Putting Sri Lanka on the Rowing Map

2022 sees the first ever appearance for Sri Lanka at a World Rowing Championships thanks to support from World Rowing’s Development Programme.

Last year, the Sri Lankan Rowing Federation recruited Spaniard Pedro Sanz Lopez to develop rowing in the country. Speaking this week in Racice, Pedro explained that whilst Sri Lanka has a long history with rowing, his role is to now get it up to Asian level standard. It is particularly challenging at the moment and the support they have received therefore makes a significant difference.

“At the moment, the economy has been really hard in Sri Lanka. It has been one of the worst economic crises for thirty years, but the Minister of Sport has continued to support us, and the Federation and now we are in contact with World Rowing Development for support and things continue to improve.”

“We got the chance to come here and we are very happy for that. We have a big economic crisis in Sri Lanka so this is a great opportunity to come here. The Minister of Sport in Sri Lanka and the Federation have worked to send us here. World Rowing gave the chance to us, it’s a real impression, so thank you very much for that.”

Sri Lanka has two athletes at these World Rowing Championships and also had two at the recent World Rowing Under 19 Championships. 31-year-old Maheshi Haupe is racing here in the lightweight women’s single sculls. She started rowing in 2013 whilst at University and works as an Army Officer in Sri Lanka. Listening to Haupe, you can tell how much it means to her to have the opportunity to come and compete.

Sri Lanka’s other competitor is Shanaka Kariyawasam who, aged 34, is from the Sri Lankan Air Force and is equally grateful to be racing in Racice.

Whilst there are only two racing here, the support they have been given has enabled them to grow rowing in Sri Lanka.

“For the first time this year, we had a trial selection. We put everyone for the first time in the singles and these two athletes are the best ones in Sri Lanka”.

“We started with a big crowd. Now, because of the crisis, we have a smaller team – about eight senior athletes, but we are mostly developing the juniors, and we have about 12 athletes. Then in the youth development pool, we have another 12 athletes. So, we are working into a long-term strategy.”

Continuing on longer term goals, Pedro says that their focus is on next year’s Asian Games. “This is why we want to have this international experience and little by little, continue growing”. He continues, “Long term, we are looking to be regular medalists at the Asian Games and we know for that’s 5-6 years’ work. So, all of these young generations that arrive aged 18-20 years old and then we can start to challenge other big nations in Asia that are regular medalists. Also, we want to continue developing individually our athletes and hopefully get the spot for the Olympic qualification.”

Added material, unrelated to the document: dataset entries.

DFT results

With PBEsol, we obtain for CaGeN (P4/nmm) (+3% uniaxial strain along [001]) a lowest optical phonon at the zone centre (negative if imaginary) of 116.8 cm⁻¹.
Calculations on Pb3MoO6 (R-3) (on the lattice of Ca3MoO6) with MS1 yield a calculated smallest direct gap of 1.308 eV.
With MS2, we obtain for TaWPd6 (Cmmm) (remark: doubtful: it includes the strain energy of another functional's geometry) a formation energy of -0.3 eV/atom.
With rVV10, we obtain for h-boron nitride (P6_3/mmc) (+1.5% shear strain between [1-100] and [0001]) an energy relative to the unstrained cell of 0.049 meV/atom and a shear stress of 0.072 GPa.
Calculations on Bi2O2Te (I4/mmm) with WC yield a density of states within about 0.2 eV of the Fermi level of 0.067 states/eV per atom.
Calculations on HfZrO4 (I-4m2) (at 10 GPa) with HSE06 yield a calculated smallest direct gap of 5.812 eV.
With PBEsol+DMFT, we obtain for CoGa2Se4 (I-42m) (-0.75% biaxial strain in the (001) plane) a calculated band gap of 1.5 eV.
With HSE06, we obtain for ditantalum silicide (P-3m1) (-3% biaxial strain in the (10-10) plane) a volume of 17 Å³/atom.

Compound, System, Method, Remark, Bader charge of Rh (ground state) [e], "Bader charge of Rh (with the core hole, counting its charge) [e]"
bare Rh(111) slab, "surface Rh atom (bonded to H and 9 Rh, and to C of the adsorbate; level with the adsorbate-free surface's top heavy atom) beside reacted SiMe3Cl (split into C2H6Si (on Rh), CH3 (on Rh) and Cl (on Rh)), coverage 1.01 per nm²", r²SCAN on r²SCAN+rVV10 geometries, other products may be lower, 0.04, -0.08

Calculated properties

formula & space group & case & theory & remark & surface formation energy [J/m2] \\
\hline
Ba2SiO4 & Pnma & (001) facet & r²SCAN & may be polar & 1.29 \\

Calculated properties

Compound & Symmetry & Case & Theory & Remark & Result \\
\hline
4H-carborundum & - & interstitial Ar atom (Ar$_{\mathrm{i}}$), lowest-energy structure on the migration pathway & DD-r²SCAN & not checked against measurements & relaxation volume ΔV$_{rel}$ of the 0 charge state 19.8 Å³ \\
wurtzite GaN & P63mc & interstitial N, in its lowest form at each charge & DD-r²SCAN & not checked against measurements & trace of the relaxation volume tensor for q = -1, E$_F$ at the VBM 12.3 Å³; relaxation volume (charge state -1, electron reservoir at the CBM) 6.2 Å³; rate of change of the formation energy with equibiaxial tensile strain in (001), charge -1, Fermi level at the top of the valence band -278 meV/%; strain derivative of the defect formation energy for uniaxial stress along [100] (tensile strain positive), charge state -1, E$_F$ at the VBM, minimum over defect orientations -132 meV/%; max ∂E$_{form}$/∂ε for [100] uniaxial stress, tension positive, maximum taken over orientations, charge state q = -1, ε$_F$ = VBM -16 meV/% \\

Calculated properties

When orthorhombic Zr3SiP (space group Cmcm, No. 63) is calculated with r²SCAN, the average DOS within approximately ±0.2 eV of the Fermi level is 0.661 states/eV per atom, the G_VRH is 48.00 GPa, the VRH Young's modulus is 127.8 GPa, the Hill-averaged Poisson ratio is 0.331, the polycrystalline P-wave velocity is 5.847 km/s and the polycrystalline transverse sound velocity is 2.936 km/s.
When cubic neodymium gallium oxide (NdGaO3) (space group Pm-3m, No. 221) is calculated with GGA-PBEsol, the average DOS within approximately ±0.2 eV of the Fermi level is 1.606 states/eV per atom, the spin polarization near the Fermi level is 100 % and the maximum local spin moment is 2.875 Bohr magnetons. In experiments on NdGaO3 (Pnma), the ordered moment is 1.1 μB (for Nd, powder neutron diffraction).
When tetragonal intermetallic HfCr4Ga3 (space group P4/mmm, No. 123) is calculated with r²SCAN, the average DOS within approximately ±0.2 eV of the Fermi level is 0.481 states/eV per atom, the spin polarization near the Fermi level is -38.86 %, the G_VRH is 69.05 GPa, the VRH Young's modulus is 169.1 GPa, the C11 is 150.5 GPa and the C12 is 78.54 GPa.
We ran MVS on trigonal Cr4Zn2CN (space group P-3m1, No. 164) and found that its average DOS within approximately ±0.2 eV of the Fermi level is 0.806 states/eV per atom.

BaSrCaB₂O₆ (Cm) was studied in HSEsol (remark: doubtful: it includes the strain energy of another functional's geometry), where its formation energy referenced to the C2/m phases of Ba₂CaB₂O₆ and Sr₂CaB₂O₆ equals 8.820 meV per atom.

Simulation summary

At the HSE06 hybrid DFT level, the (010) BiCuPtS₃ surface [#19] (BiCuPtS₃-terminated, with BiCuPtS₃ beneath, from the bulk band edges) shows a valence band maximum below the vacuum level of 5.69 eV.

According to r2SCAN with HSE06 band edges, Cl on O's site in Bi2Ti2O7 [C2/m] (site 8j at 0.23 0.33 0.74) (remark: further charges may be stable) has a zero-phonon line energy E_ZPL for capture of a hole by the defect with charge 0 of 3.00 eV, an E_rel (h⁺ capture at q = 0) of 0.80 eV, an average vibrational quantum for hole capture by a center of charge 0 of 81 meV, a HR factor S, lower limit (h⁺ capture, charge state 0) of 9.9, a classical barrier ΔEb for non-radiative hole capture in the 0 charge state of 1.49 eV and a luminescence peak if a centre of charge 0 captures a hole radiatively of 2.19 eV.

Computed values

Q: What does r²SCAN+rVV10//rev-vdW-DF2 give for the reaction PF* → F* + P* on Mo/N-terminated β-Mo2N(001) (remark: not checked against measurements)?
A: The reaction energy (each species adsorbed separately) is -1.37 eV.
Crystal	Space group	Case	observed	Method	Remark	Result
As1 O4 P1	#62	2D form, 2 layers	-	PBEsol+D3(BJ)	doubtful	conduction-band effective mass 1.80 m0
Pt1 S2 Se2 Zr1	#156	-	-	DFT (LDA)	-	density of electronic states g(E) within roughly 0.4 eV on either side of the Fermi level 0.145 states/eV per atom
Al1 N3 Nb2 (100)	#12	14.0 Å film	-	DFT-r2SCAN	doubtful: it includes the strain energy of another functional's geometry	specific surface energy 2.8 J/m^2
B3N2P	P3m1	Ge substituting for P, 1 in 4	-	GFN1-xTB (tight binding)	-	density of electronic states g(E) within roughly 0.4 eV on either side of the Fermi level 0.049 states/eV per atom
ordered BiBr₁.₅I₁.₅	#8	2D form, 1 layer	-	PBE0@PBE	doubtful	electron affinity 3.4 eV
2H-GaAs	-	-	GaAs (F-43m): band gap 1.43 eV (bulk)	AM05	-	calculated widest gap in the density of states around E_F 0.379 eV; calculated ε(lowest unoccupied) − ε(highest occupied) 0.379 eV
Nb₂InC MAX phase	#194	neutral N at an interstitial site (Nᵢ), 32-atom cell	-	optB88-vdW	-	density of electronic states g(E) within roughly 0.4 eV on either side of the Fermi level 0.492 states/eV per atom
Co2 Mo1 Si2 Ti1 (100)	#31	7.2 Å film	-	DFT-PBE	-	density of electronic states g(E) within roughly 0.2 eV on either side of the Fermi level 0.979 states/eV per atom
B2 Fe1 Ni1 (100)	#31	6.1 Å film	-	RPBE	doubtful: it includes the strain energy of another functional's geometry	specific surface energy 2.9 J/m^2
FeSi-type CoSi	-	Al replacing Si (AlSi), 1 in 16	-	DFT-PBE	doubtful	net spin magnetic moment per cell 0.355 μB; largest single-site spin moment (m_max) 0.031 μB
C3 Hf2 Zr1	#71	-	-	optB88-vdW	doubtful: it includes the strain energy of another functional's geometry	ΔE_f -1.1 eV atom⁻¹
MnCo2	P-3m1	(0001) surface, 11.9 Å film	-	DFT-PBE	doubtful	work function 4.5 eV
HfZr2Se6	P-3m1	Bi substituting for Zr, 1 in 8	-	PBE+D3(BJ)	doubtful	net spin magnetic moment per cell 0.355 μB; largest single-site spin moment (m_max) 0.021 μB
Zr3CN	R3c	-	-	DFT-PBE	-	ΔE_f -1.1 eV atom⁻¹
AlBP2	C2/m	(100) surface, 11.7 Å film	-	DFT-PBEsol	-	mean nearest-neighbor separation 2.006 angstrom; vertical distance between the film's topmost and bottommost nuclei 9.988 angstrom; shortest interatomic distance d_min 1.902 angstrom
ordered Hf₀.₂₅Zr₀.₇₅O₂	#121	-	-	DFT-PBE	-	volume 11 Å3/atom
As3 Sn4 (10-11)	#166	3.5 Å film	-	DFT-PBE	doubtful	density of electronic states g(E) within roughly 0.2 eV on either side of the Fermi level 0.353 states/eV per atom
Cu1 Li1 Nb1 Zr1 (010)	#25	15.2 Å film	-	DFT-r2SCAN	-	work function 3.9 eV
Nb1 S4 Sn1	-	2D form	-	DFT (LDA)	-	work function 5.9 eV
MgZnO2	Pmn21	neutral Mg vacancy, under +0.8% of biaxial strain in the (001) plane ({0001} on the underlying hexagonal axes), 32-atom cell, from the pure elements	-	PBEsol+D3(BJ)	-	defect formation enthalpy ΔH_f 8.8 eV
pyrite-type RhTe₂	-	neutral Rh vacancy (VRh), 24-atom cell	-	DFT-r2SCAN	-	mean radial displacement of the defect's first coordination shell (positive outward) 0.005 angstrom; greatest distance moved by any host atom 0.075 angstrom
Ta (110)	#229	4.6 Å film	Ta (bcc, Im-3m): mean surface energy 2.9 J/m² (best value, extrapolated to 0 K)	optB88-vdW	doubtful: it includes the strain energy of another functional's geometry	specific surface energy 2.6 J/m^2
ScInN2	-	(110) film, about 9 Å thick ({100} on the underlying cubic axes), with Al for the outermost Sc	-	DFT-PBE	-	calculated lowest direct band-gap energy E_dir 0.888 eV
Mo1 N2 Nb1	#156	Zr replacing Nb (ZrNb) (site 2 of 2), 1 in 8	-	PET-MAD-S 1.6 (machine-learned potential)	-	energy of substitution -1.0 eV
Calculated properties

RPBE gives MoSiC2 (P63mc) (remark: doubtful: it includes the strain energy of another functional's geometry) a formation energy of 0.27 eV/atom.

When Ba2NiTeO6 in #166 is calculated with hybrid DFT (HSE06), the maximum phonon frequency ω_max at Γ (HSE06, no NAC) is 764 cm⁻¹. When it is measured, the highest zone-centre phonon is 750.7 cm⁻¹ (powder, Raman at ambient conditions).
First-principles data

| Compound | Case | Theory | Remark | Result |
|---|---|---|---|---|
| Cl-covered Si(001)-2×1, strained by +1.5% in its plane | reaction H(g) + Cl* → HCl(g) (abstraction by a radical) at a surface Si atom, 2.44 nm² cell | rev-vdW-DF2//r2SCAN+rVV10 | not checked against measurements | adsorption energy before reaction (negative if bound) -0.05 eV; reaction energy (from the separated reactants to the separated products) -0.49 eV; reaction energy (from the separated reactants to the adsorbed products, before desorption) -0.63 eV; desorption energy of the gaseous product 0.14 eV |
| OH-terminated amorphous SiO2 (4.1 OH/nm²) | reaction O-H* + Si2Cl6 → O-Si(SiCl3)Cl2* + HCl (first ligand exchange; SiCl3 = trichlorosilyl), periodic surface cell, 1.45 nm² | rev-vdW-DF2//r2SCAN+rVV10 | not checked against measurements; one patch of a glass that a learned potential made | adsorption energy before reaction (negative if bound) -0.70 eV; reaction energy (from the separated reactants to the separated products) -0.49 eV; reaction energy (from the separated reactants to the separated products, at the best site found) -0.60 eV; reaction energy (from the separated reactants to the adsorbed products, before desorption) -0.86 eV; desorption energy of the gaseous product 0.37 eV |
{"compound": "InAl2BN4", "space_group": "P-42m", "system": "+3.6% uniaxial strain along [001], other dimensions held", "method": "HSE06 hybrid DFT", "theoretical electronic band gap [eV]": 3.25}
First-principles data

HSE06 on r²SCAN geometries predicts that the 96 O atoms in InGaZnO4 quenched into the amorphous state at 270 K ps⁻¹ (quenched structure 8, no defects) (remark: such values missed their lab check; a learned potential made the glass) has a site-averaged absolute value of C_Q for ¹⁷O (all O sites) of 3.94 MHz, a mean absolute ¹⁷O C_Q of the 53 OM3 sites (M = metal) of 4.81 MHz and a mean absolute ¹⁷O C_Q of the 42 OM4 sites (M = metal) of 2.84 MHz.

Computed values

r²SCANh run on monoclinic BaCa11Si4Se10 (space group P21/m) finished: theoretical minimum direct band gap = 1.30 eV, theoretical E_g (with SOC) = 1.30 eV, ρ = 3.58 g/cm^3, energy above the convex hull of competing phases = 37 meV atom⁻¹
r²SCAN+rVV10 run on monoclinic Sr3AlN3 (space group C2/m) finished: compression modulus = 88 GPa
the study of a defect (r²SCAN, against HSE06's band edges) run on orthorhombic CdIn2GeP4 (space group Pmn21), Sn-on-In substitution finished: E_f(defect) at E_F = (E_V + E_C)/2 for the most favorable chemical potentials = 0.10 eV
DFT-r2SCAN run on tetragonal ZrIr2Pt (212) (space group P4/mmm) finished: electron work function = 4.5 eV
r²SCAN+rVV10 run on monoclinic Ti4V2O13 (space group C2/m) finished: compression modulus = 83 GPa
r²SCAN+U run on tetragonal Mg15Ni16CrO32 (space group I4/mmm) finished: formation energy per atom = -2.1 eV per atom
DFT-r2SCAN run on orthorhombic Ti4BeGe5Sb2 (space group Amm2) finished: formation energy per atom = -0.4 eV per atom
BEEF-vdW, on RPBE's structures run on orthorhombic Rh5IrAs3 (102) (space group Amm2) finished: adsorption energy ΔE_H calculated with the BEEF-vdW functional = -0.55 eV, adsorption energy ΔE_S calculated with the BEEF-vdW functional = -2.04 eV, hydrogen adsorption energy minus sulfur adsorption energy with the BEEF-vdW functional = 1.49 eV
DFT-r2SCAN run on orthorhombic Li2Ca4SiTe3 (space group Pmmn) finished: net magnetic moment μ = 0.0 μ_B/atom
DFT-HSE06 run on thenardite-type silver sulfate finished: net magnetic moment μ = 0.0 μ_B/atom
r²SCAN+U+rVV10 run on MoSiO5 (space group P212121) finished: V/N = 14 Å³/atom
DFT-r2SCAN run on rhombohedral BaLaWReN6 (space group R3) finished: ρ = 8.93 g/cm^3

Calculated properties

We ran DFT-r2SCAN on the (101) facet of Zn$_{4}$PtHf$_{5}$ in P4/mmm (6.5 Å film) and found that its work function is 4.12 eV. We ran DFT-PBEsol on a (0001) thin film of LaMg$_{3}$ (about 8 Å thick, with Sc for the outermost La) and found that its work function is 3.65 eV. We ran DFT-PBEsol on a (110) thin film of IrSc$_{2}$Mg (about 9 Å thick (on the ordered crystal's own axes), with Ru for the outermost Ir) and found that its work function is 3.73 eV. We ran DFT-r2SCAN on the (110) facet of Pd$_{4}$Ti in I4/m (13.1 Å film) and found that its work function is 4.37 eV. We ran r²SCAN+SOC on the (101) facet of Ga$_{4}$CuPt in P4/mmm (10.1 Å film) and found that its work function is 4.31 eV. We ran DFT-r2SCAN on the (11$\bar{2}$0) facet of Al$_{4}$AgCo$_{2}$Ir in R$\bar{3}$m (6.3 Å film) and found that its work function is 4.91 eV. We ran DFT-PBEsol on the (001) facet of CoCr$_{3}$ in Cmcm (4.0 Å film) (remark: doubtful) and found that its work function is 4.85 eV. When the (001) facet of SnGaAu$_{3}$ in P2$_{1}$/m (8.6 Å film) is calculated with GAM, the work function is 4.20 eV. We ran DFT-HSE06 on the (100) facet of Cu$_{2}$NiMn in I$\bar{4}$m2 (5.4 Å film) and found that its work function is 4.23 eV. When the (100) facet of ZrNi$_{2}$Ge$_{2}$ in P4/nmm (3.8 Å film) is calculated with DFT (LDA), the work function is 4.72 eV. When the (10$\bar{1}$0) facet of AlCrTaC in P6$_{3}$mc (10.3 Å film) is calculated with DFT-r2SCAN, the work function is 4.25 eV. We ran GAM on the (100) facet of Ga$_{3}$PtSr in Cmcm (6.3 Å film) and found that its work function is 3.78 eV. We ran BEEF-vdW on the (100) facet of Ni$_{3}$Mn in I4/mmm (5.2 Å film) (remark: not the ground state) and found that its work function is 4.87 eV. We ran DFT-r2SCAN on the (001) facet of Cu$_{6}$Pd$_{5}$Fe in Immm (5.7 Å film) and found that its work function is 4.80 eV. We ran vdW-DF2 on the (100) surface of Pb4CdS5 in Immm (6.1 Å film) and found that its work function is 4.91 eV. We ran mBEEF on the (100) surface of Y3GeC in Cmcm (7.4 Å film) (remark: doubtful: the cells may differ in a second way, such as a distortion that only some of them made, so their differences needn't come from the stated change) and found that its work function is 2.73 eV. We ran DFT-r2SCAN on a (110) thin film of Au$_{4}$Si (about 8 Å thick, with Cd for the outermost Au) and found that its work function is 3.77 eV. We ran DFT-r2SCAN on the (10-10) surface of Ti2Si in P-62m (5.9 Å film) and found that its work function is 4.05 eV. When the (100) facet of Ag$_{2}$BaBSe$_{4}$ in I$\bar{4}$2m (17.0 Å film) is calculated with DFT-PBEsol, the work function is 5.11 eV. We ran DFT-PBEsol on the (010) facet of Sn$_{2}$Pd$_{5}$ in Ibam (12.5 Å film) and found that its work function is 4.45 eV. When the (100) facet of CoPrGe in P4/nmm (4.1 Å film) is calculated with DFT-PBEsol, the work function is 3.17 eV. When the (10-11) surface of Sn4Bi2P in R-3m (11.0 Å film) is calculated with r²SCAN+rVV10, the work function is 4.18 eV. We ran DFT-r2SCAN on the (100) surface of UAsS in I4/mmm (7.6 Å film) (remark: doubtful) and found that its work function is 4.80 eV. When an ultrathin sheet of ReMoS$_{3}$Se in Cm (3 layers) is calculated with optB88-vdW (remark: doubtful), the work function is 4.20 eV.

Calculated properties

C5HfTa3W [Imm2] was studied in PBEsol (remark: doubtful: the cell and its end members may not have kept one structure), where its mixing energy relative to Ta4WC5 and Hf4WC5 in the Immm structure equals -8.874 meV/atom.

Computed values

Calculations on the Ra-Hg-Sn compound Ra2HgSn in No. 225 (temperature: 300) with r²SCAN yield a lattice thermal conductivity along the c axis at 300 K (BTE, r2SCAN) of 0.43 W m⁻¹ K⁻¹.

Reflecting on the performance of his two rowers so far at the world Rowing Championships, Pedro says “We struggle a lot just to come here, so the moment we crossed the door of the airport, it was already a great performance for us! Technically, their improvement takes much more time than we had so the conditions were challenging and we didn’t see them at their best. We will try to get a spot as high as possible.”

Haupe was also proud of their achievements so far and excited about the future;

“It’s a good thing for us, and Sri Lanka and the Federation and everyone in Sri Lanka who is rowing; they are seeing what is possible. For me, my aim is to get a medal in Asian level first. He [Pedro] came to help us do that and we work hard to get our country higher and get the glory. We are doing our training and get the experience from this competition and next year in Asian games, we try to get a medal for the country.”